Răpciuni Church, Neamț county, year 1773
The hydropower works carried on Bistrița River between 1950-1960, determined the forcibly resettlement of 22 villages, out of which Răpciune (Răpciuni), Cârnu and Rețeș were definitely lost. As a result, over 18.000 inhabitants were forced to abandon the households which were to be sunk in the waters of Bicaz accumulation lake. In that context, the Village Museum managed in 1958, to rescue the “Holy Voivods” church from the village of Răpciuni, a valuable monument of religious architecture dated in the year 1773. The inscription that attests its age is carved with Cyrillic numerals on the door frame.
The church is erected on a small stone base, with the walls made of rectangularly carved spruce beams joined in “dovetail”, the last three beams under the eaves being prolonged in consoles. The roof is covered with rounded shingles and follows the building’s plan: the pentagonal apse of the altar, the rectangular nave with the two lateral alcoves and the porch with eight pillars, appended to the narthex. Carved crosses and rosettes decorate the pillars, the arch between the nave and the narthex, and the windows and door frames.
Inside, one can note the iconostasis with a typical structure of the 18th century, the furniture items, the candlesticks and the baptism font made from a tree trunk. The painting with scenes from the Calvary (in the nave) and the Old Testament (in the narthex) was made in two stages by local masters. A special rendering was used by Ioan Zugravul to paint the Last Judgment scene (in the narthex).

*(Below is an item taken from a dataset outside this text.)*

At the r2SCAN meta-GGA level, CaLaAuIn (space group #216) shows a resistivity at 300 K of 53.1 μΩ cm. At the DFT (PBEsol) level, NbTa2Mo (space group #216) shows a resistivity at 300 K of 9.7 μΩ cm. At the r2SCAN meta-GGA level, Mg5Pd (space group P4/mmm) shows a resistivity at 300 K of 5.8 μΩ cm. According to DFT (PBEsol), LaTiSi3 (space group P63/mmc) has a resistivity at 300 K of 26.1 μΩ cm. At the r2SCAN meta-GGA level, LaPd2Al (space group #166) shows a resistivity at 300 K of 16.7 μΩ cm. According to r2SCAN meta-GGA, BaMgAl3 (space group #119) (on the lattice of BaMgGa3) has a resistivity at 300 K of 20.2 μΩ cm. At the r2SCAN meta-GGA level, ScTiAg (space group P4/nmm) shows a resistivity at 300 K of 47.7 μΩ cm. According to r2SCAN meta-GGA, Ba2YS3 (space group #164) has a resistivity at 300 K of 35.3 μΩ cm. At the DFT (PBEsol) level, CaYAgIn (space group #216) shows a resistivity at 300 K of 32.3 μΩ cm. According to r2SCAN meta-GGA, AuZnIn (space group #216) has a resistivity at 300 K of 7.7 μΩ cm. At the DFT (PBEsol) level, TaNb5N6 (space group #187) shows a resistivity at 300 K of 17.1 μΩ cm. At the r2SCAN meta-GGA level, SrAlSi (space group #63) shows a resistivity at 300 K of 30.7 μΩ cm. According to DFT (PBEsol), delafossite CoPdO2 (space group #166) has a resistivity at 300 K of 4.5 μΩ cm. As measured, it has a resistivity of 2 μΩ cm (delafossite, in the basal plane, 298 K). According to r2SCAN meta-GGA, LiIr (space group #187) has a resistivity at 300 K of 10.0 μΩ cm. According to DFT (PBEsol), TaZn3 (space group #123) has a resistivity at 300 K of 11.6 μΩ cm. At the r2SCAN meta-GGA level, InAu5Al (space group #123) shows a resistivity at 300 K of 12.6 μΩ cm. According to r2SCAN meta-GGA, Ti4AuC2Sb (space group #187) has a resistivity at 300 K of 35.0 μΩ cm. At the DFT (PBEsol) level, SrNiCu2 (space group #160) shows a resistivity at 300 K of 6.2 μΩ cm. According to r2SCAN meta-GGA, HfZrCSe (space group R3m) (on the lattice of HfZrCS) (remark: doubtful) has a resistivity at 300 K of 28.8 μΩ cm. At the DFT (PBEsol) level, ordered Zr1.5Ti1.5C2 (space group #5) (on the lattice of Zr3Mo3C4) shows a resistivity at 300 K of 65.2 μΩ cm. According to DFT (PBEsol), ZrAl2Ge (space group I4/mmm) has a resistivity at 300 K of 25.2 μΩ cm. According to DFT (PBEsol), Mo3Al (space group #63) has a resistivity at 300 K of 41.8 μΩ cm. Experiment gives Mo3Al (Pm-3n) a resistivity of 45.9 μΩ cm (293 K). At the DFT (PBEsol) level, LaPtNiSi (space group #160) shows a resistivity at 300 K of 16.6 μΩ cm. According to DFT (PBEsol), ZrV2B6 (space group #191) (on the lattice of NbV2B6) has a resistivity at 300 K of 7.8 μΩ cm.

The Cyrillic inscriptions in the porch, at the moment almost indecipherable, offer precise historical information. They remind of the Russo-Turkish War in 1828 (“when the Moskals entered Moldavia, in the year 1828, April the 23rd”), of the snowy winter in 1830, of the cholera epidemies in 1831 and 1865, or of unusual events, such as the locust invasion in the year 1867.